Exercise objective ▸
For the data below, restate word for word only the lines from the line containing "DFT results" through the line containing "computed lowest direct bandgap: 0.956 eV", both ends included.
** Given entries follows **
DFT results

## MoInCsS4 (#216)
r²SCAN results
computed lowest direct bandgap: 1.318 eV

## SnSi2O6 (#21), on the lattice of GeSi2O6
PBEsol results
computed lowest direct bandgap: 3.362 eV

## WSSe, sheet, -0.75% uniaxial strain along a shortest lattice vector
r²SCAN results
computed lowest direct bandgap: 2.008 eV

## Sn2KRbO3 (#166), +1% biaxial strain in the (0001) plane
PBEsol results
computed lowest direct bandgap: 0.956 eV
** End of Given entries **
** Given entries follows **
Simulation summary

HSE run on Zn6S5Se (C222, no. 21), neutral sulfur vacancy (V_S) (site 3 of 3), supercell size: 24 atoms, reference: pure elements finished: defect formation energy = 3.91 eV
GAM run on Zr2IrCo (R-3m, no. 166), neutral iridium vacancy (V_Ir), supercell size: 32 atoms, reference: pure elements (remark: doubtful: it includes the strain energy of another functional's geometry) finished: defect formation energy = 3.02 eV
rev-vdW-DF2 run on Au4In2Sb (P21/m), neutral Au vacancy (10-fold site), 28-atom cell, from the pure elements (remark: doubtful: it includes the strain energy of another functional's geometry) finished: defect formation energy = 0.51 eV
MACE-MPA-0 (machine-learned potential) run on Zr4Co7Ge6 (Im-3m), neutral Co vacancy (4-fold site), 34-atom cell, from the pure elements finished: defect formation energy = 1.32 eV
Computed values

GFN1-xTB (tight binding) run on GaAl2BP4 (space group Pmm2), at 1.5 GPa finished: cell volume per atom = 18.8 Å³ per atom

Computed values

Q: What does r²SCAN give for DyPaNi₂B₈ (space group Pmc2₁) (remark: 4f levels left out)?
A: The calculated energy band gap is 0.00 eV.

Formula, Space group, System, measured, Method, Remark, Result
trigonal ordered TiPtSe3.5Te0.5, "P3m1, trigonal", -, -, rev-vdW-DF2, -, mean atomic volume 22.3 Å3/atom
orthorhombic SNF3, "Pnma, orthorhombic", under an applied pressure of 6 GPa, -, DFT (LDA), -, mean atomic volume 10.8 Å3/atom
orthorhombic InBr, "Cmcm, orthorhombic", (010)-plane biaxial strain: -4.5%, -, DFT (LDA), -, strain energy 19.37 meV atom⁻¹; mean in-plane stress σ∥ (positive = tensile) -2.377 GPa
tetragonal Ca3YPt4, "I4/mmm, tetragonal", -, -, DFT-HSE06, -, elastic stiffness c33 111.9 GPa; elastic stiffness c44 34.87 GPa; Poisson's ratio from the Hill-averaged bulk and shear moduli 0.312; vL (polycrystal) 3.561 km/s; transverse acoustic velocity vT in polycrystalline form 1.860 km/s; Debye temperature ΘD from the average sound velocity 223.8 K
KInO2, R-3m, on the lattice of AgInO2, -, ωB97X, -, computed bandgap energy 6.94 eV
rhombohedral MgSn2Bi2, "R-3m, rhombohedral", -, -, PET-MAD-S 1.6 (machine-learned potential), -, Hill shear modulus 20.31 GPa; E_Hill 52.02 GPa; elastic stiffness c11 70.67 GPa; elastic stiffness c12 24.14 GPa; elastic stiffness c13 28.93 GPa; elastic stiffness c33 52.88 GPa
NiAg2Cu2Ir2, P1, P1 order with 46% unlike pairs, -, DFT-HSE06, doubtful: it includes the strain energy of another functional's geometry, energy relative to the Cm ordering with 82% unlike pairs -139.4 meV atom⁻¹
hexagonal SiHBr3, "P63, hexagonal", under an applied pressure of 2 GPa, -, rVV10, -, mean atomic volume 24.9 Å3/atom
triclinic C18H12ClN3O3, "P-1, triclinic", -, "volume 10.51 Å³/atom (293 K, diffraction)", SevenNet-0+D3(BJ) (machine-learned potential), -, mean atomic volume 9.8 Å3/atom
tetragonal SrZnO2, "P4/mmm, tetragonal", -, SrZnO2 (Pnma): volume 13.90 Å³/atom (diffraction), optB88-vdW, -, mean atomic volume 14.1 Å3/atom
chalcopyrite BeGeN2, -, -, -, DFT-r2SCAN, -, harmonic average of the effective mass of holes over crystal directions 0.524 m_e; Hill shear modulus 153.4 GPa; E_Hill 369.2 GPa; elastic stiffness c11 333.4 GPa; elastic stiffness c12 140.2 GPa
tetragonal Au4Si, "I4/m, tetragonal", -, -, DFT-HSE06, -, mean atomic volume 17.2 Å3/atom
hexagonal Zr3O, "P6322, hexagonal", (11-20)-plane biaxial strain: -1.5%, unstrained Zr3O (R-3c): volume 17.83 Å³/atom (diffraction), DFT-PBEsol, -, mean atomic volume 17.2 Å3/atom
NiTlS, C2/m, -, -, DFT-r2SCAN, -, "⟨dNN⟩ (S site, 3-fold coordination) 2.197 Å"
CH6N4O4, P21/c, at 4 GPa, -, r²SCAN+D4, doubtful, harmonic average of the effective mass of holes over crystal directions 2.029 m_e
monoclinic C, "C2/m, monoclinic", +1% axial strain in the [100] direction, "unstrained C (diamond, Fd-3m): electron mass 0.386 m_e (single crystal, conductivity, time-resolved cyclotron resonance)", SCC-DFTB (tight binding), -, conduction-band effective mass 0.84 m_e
** End of Given entries **
Response to this task ▸
DFT results

## MoInCsS4 (#216)
r²SCAN results
computed lowest direct bandgap: 1.318 eV

## SnSi2O6 (#21), on the lattice of GeSi2O6
PBEsol results
computed lowest direct bandgap: 3.362 eV

## WSSe, sheet, -0.75% uniaxial strain along a shortest lattice vector
r²SCAN results
computed lowest direct bandgap: 2.008 eV

## Sn2KRbO3 (#166), +1% biaxial strain in the (0001) plane
PBEsol results
computed lowest direct bandgap: 0.956 eV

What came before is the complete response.